Scalability is all about reducing the time-to-solution for your critical tasks.

Scalability can be approached from two directions or from both directions simultaneously:


Scale up


Scale out


Scale up & out

Fully utilize SMP hardware

Fully utilize distributed processors

Fully utilize the new scalability features in SAS 9 to combine the two scalability choices

It is important to note that scaling up and scaling out are not mutually exclusive choices. Hardware vendors have responded to the need for scalability by creating SMP machines that provide increased horsepower for solving large, CPU intensive problems.

Scaling up, from a hardware perspective, means increasing the number of processors, disk drives, I/O channels, etc. on a single server machine. 

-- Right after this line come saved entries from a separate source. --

Within DFT-LDA, the (100) surface plane of lithium iron nitride (LiFeN) (space group Pmn21) (4.3 Å thick) (remark: doubtful) is found to have a largest atomic spin magnetic moment of 2.120 μ_B.

Neutral rhodium on the indium site in Rh-Pt-In compound RhPt5In2 (space group Pbam) (32-atom host supercell, chemical potentials taken from the elemental phases) was studied in r²SCAN, where its formation enthalpy equals 1.79 eV.

ordered ZnSe0.4Te0.6 (space group Imm2) was studied in DFT-LDA, where its electron effective mass equals 0.07 m0.

The (001) surface plane of Ca-Ir-Al compound Ca2Ir2Al3 (space group C2/m) (12.8 Å thick) was studied in HSE, where its work function Φ equals 3.65 eV.

Within mBEEF, a neutral bismuth vacancy (site 1 of 2) in calcium bismuth zirconium oxide (CaBi2ZrO6) (space group R3) (supercell size: 30 atoms) is found to have a net spin magnetic moment per cell of 1 μ_B and a largest atomic spin magnetic moment of 0.299 μ_B.

The (11-20) surface of Ni3Cu (space group R-3m) (4.9 Å film) was studied in PET-OMat-S (machine-learned potential), where its surface formation energy equals 2.30 J/m^2.

Within GW (G0W0 from r2SCAN), a free-standing 2D crystal of gallium aluminum selenide (GaAlSe3) (space group Cmc21) (layer number N = 1) is found to have a calculated lowest direct bandgap of 3.618 eV.

Within MGGAC, zirconium manganese aluminum silicide (Zr3MnAl3Si2) (space group P-62m) is found to have a density of states within about 0.4 eV of the Fermi energy of 0.436 states/eV per atom.

Hf2Sn3S9Se (space group Cm) was studied in rev-vdW-DF2, where its formation enthalpy equals -0.95 eV atom⁻¹.

the Li-Zr-Cu-Au compound LiZrCu2Au2 (space group Imm2) was studied in DFT-LDA (remark: doubtful: it includes the strain energy of another functional's geometry), where its mixing energy relative to LiZrCu4 and LiZrAu4 in the F-43m structure equals -76.94 meV/atom.

Cd substituting for Li in Li2CuAsS4 (space group I-42m) (1 in 8) was studied in PET-OMat-S (machine-learned potential), where its substitution energy equals 1.36 eV.

A free-standing 2D crystal of hafnium niobium selenide (HfNb2Se6) was studied in r²SCAN, where its length of lattice vector a equals 3.599 Å, its b equals 18.76 Å and its thickness t measured between outermost atomic centres equals 3.340 Å.

Within GGA-PBEsol, zinc replacing aluminum (next to 3 Al, 8 Ru and 3 Ti) in Ti-Ru-Pt-Al compound Ti2Ru4PtAl3 (space group Cm) (1/9 substitution) (remark: doubtful: it relaxed to a cell whose proportions differ from the given one's by over 8%) is found to have a substitution energy of 1.65 eV.

Within GGA-PBEsol, a neutral native yttrium interstitial in yttrium tungsten oxide (YW4O12) (space group I4/mmm) (supercell size: 34 atoms) is found to have a density of states within about 0.4 eV of the Fermi energy of 0.245 states/eV per atom.

Sc2SiSe(10-10) surface (space group R-3m) (10.9 Å thick) was studied in GGA-PBEsol, where its density of states within about 0.2 eV of the Fermi energy equals 0.503 states/eV per atom.

the Ta-Ti-W-Mo compound TaTiW2Mo2 (space group I4/mmm) was studied in r²SCAN, where its bulk modulus B0 equals 247 GPa.

The (10-10) surface plane of Co-Pt compound CoPt2 (space group P-62m) (18.9 Å thick) was studied in GGA-PBEsol, where its surface formation energy equals 2.09 J/m^2.

Within optPBE-vdW, the Mg-Sc-Hf compound MgSc2Hf (space group R-3m) (remark: doubtful: it includes the strain energy of another functional's geometry) is found to have a formation enthalpy of 0.01 eV atom⁻¹.

Within r²SCAN, zinc replacing aluminum in FeSi-type PdAl (1/16 substitution) is found to have a length of lattice vector a of 4.865 Å, an avg. dopant–NN distance (7 neighbors) of 2.634 Å and a change in average atomic volume of 0.015 %.

the Zr-Co-Au compound Zr2Co2Au (space group P4/mbm) was studied in EAM (force field) (remark: doubtful: it relaxed to a cell whose proportions differ from the given one's by over 8%), where its V/N equals 17.1 Å³/atom.

The (110) surface of GaTaO4 (space group C2/m) (3.6 Å film) was studied in r²SCAN, where its conduction band minimum below the vacuum level equals 3.42 eV.

Within r2SCAN+D3(BJ), a sheet of SrS2O6 (space group R3) (3 layers) is found to have a calculated lowest direct bandgap of 6.175 eV.

Within r²SCAN, Ca2CdSbBi (space group Cmc21) (remark: without LO-TO splitting) is found to have a top zone-centre optical mode of 226 cm-1.

Within DFT-LDA, lead replacing yttrium (site 2 of 2) in h-yttrium indate (1/6 substitution) is found to have a net spin magnetic moment per cell of 0.936 μ_B and a largest atomic spin magnetic moment of 0.209 μ_B.

Within rVV10, a neutral Pt vacancy (site 1 of 3) in V2Pt3Se5Te5 (space group P1) (30-atom cell, from the pure elements) is found to have a formation enthalpy of 1.42 eV.

Within GGA-PBEsol, the (11-20) surface of Co4Pt2Cu (space group R-3m) (6.5 Å film) is found to have a mean NN distance of 2.402 Å, a film thickness (nucleus to nucleus) of 5.330 Å and a shortest nearest-neighbor distance of 2.293 Å.

indium iron iridium oxide (InFeIr2O7) (space group Imma) was studied in GGA-PBEsol (remark: not the ground state), where its ρ_calc equals 9.283 g cm⁻³, its mean NN distance equals 1.987 Å, its length of lattice vector a equals 6.911 Å, its b equals 6.989 Å, its unit-cell edge length c equals 9.882 Å and its avg. distance from In to its 8 NNs equals 2.333 Å.

Within mBEEF, FrLuS2 (space group R-3m) is found to have a V/N of 28.8 Å³/atom.

indium gallium telluride (InGaTe3) (space group P21/c) was studied in HSE, where its length of lattice vector a equals 7.494 Å, its b equals 8.258 Å, its unit-cell edge length c equals 13.44 Å, its ρ_calc equals 5.387 g cm⁻³, its mean NN distance equals 2.659 Å and its β (conventional cell) equals 122.7 degrees.

Germanium replacing antimony (site 3 of 4) in antimony(III) sulfide (space group P-1) (1/16 substitution) was studied in HSE06+D3(BJ) (remark: doubtful: a missing or small moment may come from starting with too little spin, or none), where its calculated largest energy gap near the Fermi level equals 2.107 eV and its calculated gap between the highest occupied and lowest unoccupied levels equals 0.000 eV. Measurements on undoped Sb2S3 (Pnma) find a band gap of 1.78 eV (direct).

Within r2SCAN+D3(BJ), molybdenum vanadium rhenium sulfide (Mo2VReS8) (space group Cm) is found to have a length of lattice vector a of 24.38 Å, a b of 3.184 Å and a unit-cell edge length c of 5.490 Å.

Neutral silicon on the cobalt site in cobalt aluminum silicide (CoAlSi) (space group P21/m) (supercell size: 36 atoms) was studied in GGA-PBEsol, where its density of states within about 0.4 eV of the Fermi energy equals 0.423 states/eV per atom.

Scaling out means adding more hardware, not bigger hardware.

Successfully scaled performance is not obtainable by simply installing more/faster processors or more/faster I/O devices. Scalability involves making choices between investing in SMP hardware, upgrading I/O configurations, making use of networked machines, reorganizing your data, and how much you are willing to modify your application. Achieving true scalability is a balancing act involving the choice of scalable hardware along with the right software that is specifically designed to leverage it. The portion of the original problem that can actually be processed in parallel determines the amount of scalability achievable from the software solution.

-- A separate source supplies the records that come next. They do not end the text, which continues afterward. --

Compound & Symmetry & Case & Method & Calculated bandgap energy [eV] & lab value \\
\hline
monoclinic Zr3Ge3N8 & C2 & - & DFT (PBEsol) & 1.51 & - \\
WMoS2Se2 & P3m1 & +2% biaxial strain in the (0001) plane, other dimensions held & GFN1-xTB (tight binding) & 0.15 & WMoS2Se2 (alloy, P63/mmc): optical gap = 1.74 eV (nanostructure, UV-Vis absorbance) \\
trigonal ordered WS0.25Se1.75 & P3m1 & - & rev-vdW-DF2 & 0.70 & - \\
HgMgSeTe & R3m & +2.25% shear strain between [11-20] and [0001] & GW (G₀W₀@PBE) & 0.87 & - \\
rhombohedral Sb2STe2 & R3m & - & GW (G₀W₀@PBE) & 0.60 & - \\
monoclinic ordered GeS0.25Se0.75 & Pm & at 2 GPa & DFT-LDA & 0.46 & GeS0.25Se0.75 (alloy, Pnma): band gap = 1.27 eV (nanostructure, diffuse reflectance) \\
tetragonal GaSc4Y2N7 & I4mm & on the lattice of Y2Sc4InN7 & DFT (PBEsol) & 0.17 & - \\
cubic PbCsCl3 & Pm-3m & - & hybrid DFT (HSE06) & 2.77 & - \\
rhombohedral InTe & R3m & - & HSEsol & 0.75 & InTe (tetragonal TlSe-type, I4/mcm): band gap = 0.4 eV (77 K, scanning tunnelling spectroscopy) \\
trigonal Ga3P2As & P3m1 & +5.4% shear strain between [1-100] and [0001] & HSE06@PBE & 1.65 & - \\
monoclinic GaZnS2Cl & P2/m & at 4.5 GPa & hybrid DFT (HSE06) & 1.91 & - \\
PbSnO3 & Pm-3m & on the lattice of PbTiO3 & TASK & 4.41 & unstrained PbSnO3 (Fd-3m): band gap = 2.8 eV (powder, UV-vis diffuse reflectance) \\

DFT results

formula, space group, case, theory, result, measured
NbNF, Cmmm, -, LDA, mean density of states in a window of roughly ±0.2 eV centred on EF 0.527 states/eV per atom, -
α-quartz GeO2, P3_121, -, PBE, calculated smallest direct gap 3.291 eV, "band gap = 6.6 eV (hexagonal, quartz type)"
2H-WS2, P6_3/mmc, -, rev-vdW-DF2, theoretical density 7.633 g/cm³; average distance from each atom to its closest neighbor 2.416 Å; a-axis length 3.170 Å; lattice parameter c 12.40 Å; average S-site bond length (3 nearest neighbors) 2.416 Å, "density = 7.732 g/cm³ (tungstenite, calculated from X-ray cell), a = 3.15, c = 12.27 Å (2H)"
ordered Zr0.5Ti0.5O2, Cm, under uniaxial strain of -1.6% in the [010] direction, PET-OMAD-S (machine-learned potential), strain energy 1.890 meV/atom; stress along the uniaxial loading direction (positive for tension) -2.788 GPa, -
formula & symmetry & method & result \\
\hline
monoclinic SSe5 & C2, #5 & r2SCAN+rVV10 & calculated VBM–CBM gap 1.2 eV \\
monoclinic Ba31BrHO31 & Cm, #8 & PBE0 & density 5.86 g cm⁻³; formation energy with respect to competing phases 26 meV per atom \\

According to SG4, Zr substituting for Hf in HfTiSi2O8 (Pm) (1 in 4) (remark: doubtful: it includes the strain energy of another functional's geometry) has a substitution energy of 0.54 eV.

At the r2SCAN level, barium-site lanthanum (next to 4 Ag and 3 Cu) in Ba2AgCu (Pmc2_1) (1 in 16) shows a substitution energy of 0.21 eV.

According to HSE06, strontium-site lanthanum in Sr2TiTaO6 (Fm-3m) (1 in 8) (remark: doubtful: it includes the strain energy of another functional's geometry) has a substitution energy of 0.33 eV.

At the PBEsol level, bromine-site iodine in Cs2CuBrCl6 (I4/mmm) (1 in 4) shows a substitution energy of -0.23 eV.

[rev-vdW-DF2] AlAs₂B (Pmma): mean atomic volume = 22 Å³ per atom
[GGA-PBE] LuSr2VO6 (P4/mmm): mean atomic volume = 14 Å³ per atom
[GGA-PBEsol] Si₁₁Sn (P3m1), under biaxial strain of -2.25% in the (0001) plane: mean atomic volume = 20 Å³ per atom
[RPBE] BaCu2S2 (I4/mmm), -2% uniaxial strain along [100]: mean atomic volume = 20 Å³ per atom [lab value: unstrained BaCu2S2 (Pnma): volume 19.67 Å³/atom (diffraction)]
[GGA-PBE] FePtSb (P-62m), at 4 GPa: average DOS within approximately ±0.2 eV of the Fermi level = 1.097 states/eV per atom, spin polarization near EF = -53.77 %, maximum spin magnetic moment on a single atom = 2.521 Bohr magnetons
[GGA-PBE] BiSe₄Ta, two-dimensional (2D) nanosheet, uniaxial ΔL/L0 = +1% along the in-plane direction orthogonal to a shortest lattice vector: computed energy band gap = 0.0 eV
[GGA-PBEsol] AlAs₃In₅P₃ (P3m1): C13 = 35.76 GPa, C33 = 120.0 GPa, C44 = 27.45 GPa
[GGA-PBEsol] CaCdPd₂ (Fm-3m): mean atomic volume = 18 Å³ per atom
[MACE-MPA-0 (machine-learned potential)] Cr₇MoN₈ (Cm): mean atomic volume = 8 Å³ per atom
[PBE+U] Ca₂CrO₆Re (Fm-3m): lattice parameter a = 7.815 angstrom
[LDA] AlBNP (P3m1): average DOS within approximately ±0.2 eV of the Fermi level = 0.202 states/eV per atom
[PET-OMat-S (machine-learned potential)] Ge₂Pd₅PtSi (Pm), ε_[100] = -1%, uniaxial: mean atomic volume = 15 Å³ per atom
[LDA] Sb2Se2Te (R3m) (remark: doubtful: it includes the strain energy of another functional's geometry): formation energy per atom = -0.2 eV per atom
[GLLB-SC] YScGa4N6 (Cm), +2.4% biaxial strain in the (001) plane, other dimensions held: electron effective mass = 0.37 m₀
[LDA] GeNi₂Pd₂Si₃ (Pm): computed energy band gap = 0.0 eV
[MACE-MPA-0 (machine-learned potential)] B₁₂C₂Ga (R-3m), ε_[0001] = +2.4%, uniaxial: strain energy = 5.625 meV/atom, σ_uniaxial (tensile > 0) = 9.460 GPa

First-principles data

compound, space group, case, method, remark, result
K₃H₂F, I4/mmm, "neutral potassium vacancy (VK) (next to 4 F and 2 H), 30-atom cell, from the pure elements", r2SCAN+rVV10, -, formation energy 3.63 eV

Scalability be accomplished by performing two or more tasks in parallel (independent parallelization) or overlapping two or more tasks (pipeline parallelization). This requires two things:

  • that there is at least some portion(s) of your task that can be overlapped or performed in parallel and
  • that you have hardware that is capable of multiprocessing.

It is important to understand that not every application lends itself to scalability and not every hardware configuration is capable of providing scalability.

How can I decide whether an application should be scaled?

Determine if it takes "too long" to run.
This may mean that the time required to run a job exceeds the batch window of time that you have available, or  that it takes "too long" for you to get the information from your application in order to make timely decisions.

Identify the pieces of the application that seem to consume the most time.
Then you can determine if these portions of your task are compute intensive or if they are I/O bound. This will help you to understand how scalable a particular task may be.

Hardware that is capable of multiprocessing would include symmetric multiprocessing (SMP) machines or multiple machines on a network each containing a single processor. In addition to the number of processors, it is important to have multiple I/O channels. This is inherent to multiple machines on a network. For an SMP machine, this can be accomplished with RAID arrays that allow you to stripe or spread your data across multiple physical disks. Even for a single threaded application, this can improve I/O performance because the operating system is able to read data from multiple drives simultaneously and synchronize the result for the application. For an application that is threaded, not only can the reads be done in parallel, but threads can be used to process the data in parallel as well.